Sellers No Longer Deterred by Lock-In Effect, Study Finds
Companies Mentioned
Why It Matters
Easing of the lock‑in effect expands inventory and revives buyer activity, supporting a more balanced housing market.
Key Takeaways
- •Over 33% of sellers have <5% mortgages but still list
- •40% of agents say lock‑in effect is minor or gone
- •New listings rose 3% YoY, biggest jump since November
- •Mortgage‑purchase applications increased 10% week over week
- •80% of buyers actively searching despite rate volatility
Pulse Analysis
The "lock‑in effect"—where homeowners stay put to preserve unusually low mortgage rates—has long suppressed U.S. housing supply. Recent data from Coldwell Banker’s 2026 Home Shopping Season Report suggests that this friction is fading. More than one‑third of sellers now carry sub‑5% rates yet intend to list, and 40% of surveyed agents report the lock‑in as a minor or nonexistent factor. This shift is most pronounced in the Midwest and West, where price appreciation and job growth are prompting owners to prioritize lifestyle changes over rate protection.
Inventory is responding accordingly. Redfin recorded a 3% year‑over‑year rise in new listings during the four weeks ending April 19, the strongest increase since November, while pending sales slipped only 1.2%—the smallest decline in a month. Simultaneously, mortgage‑purchase applications jumped 10% from the prior week, indicating renewed buyer confidence as the 10‑year Treasury yield steadied and Freddie Mac noted the lowest average spring rates in three cycles. About 80% of buyers are now actively searching, many returning with unchanged or even larger budgets.

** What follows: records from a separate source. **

{"compound": "Ba3Tl8Zn3O18", "space_group": "P-1", "method": "ML-DFT-r2SCAN", "valence-band hole effective mass [m_0]": 2.71}
{"compound": "CaMg4Te5", "space_group": "I4/mmm", "method": "ML-r2SCAN+rVV10", "valence-band hole effective mass [m_0]": 0.64}
{"compound": "Na2ZrTi2RuO8", "space_group": "Cmmm", "method": "ML-r2SCAN+U", "valence-band hole effective mass [m_0]": 2.50}
{"compound": "Cs3RbCu2P2", "space_group": "Pm", "method": "ML-r2SCAN+rVV10", "valence-band hole effective mass [m_0]": 1.79}
{"compound": "Rh6VO4(PO4)5", "space_group": "Imm2", "method": "ML-DFT-r2SCAN", "valence-band hole effective mass [m_0]": 7.4}
{"compound": "Ta2CoIrSn2", "space_group": "Pm", "method": "ML-DFT-r2SCAN", "valence-band hole effective mass [m_0]": 1.23}
{"compound": "Mg2O(CN2)", "space_group": "P-4m2", "method": "ML-r2SCAN+rVV10", "valence-band hole effective mass [m_0]": 2.02}
{"compound": "Rb2Cu2US4", "space_group": "C2/m", "method": "ML-DFT-r2SCAN", "valence-band hole effective mass [m_0]": 2.00}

Despite the encouraging momentum, volatility remains. Geopolitical tensions surrounding Iran and fluctuating oil prices keep intraday rate swings alive, limiting the likelihood of further policy‑driven cuts. For sellers, the decision to list now hinges on personal circumstances rather than purely financial calculus, while buyers must weigh the risk of rates climbing again against the urgency of securing a home before inventory tightens later in the year. Lenders and real‑estate firms that can provide rate‑lock products or flexible financing are poised to capture a larger share of this re‑energized market.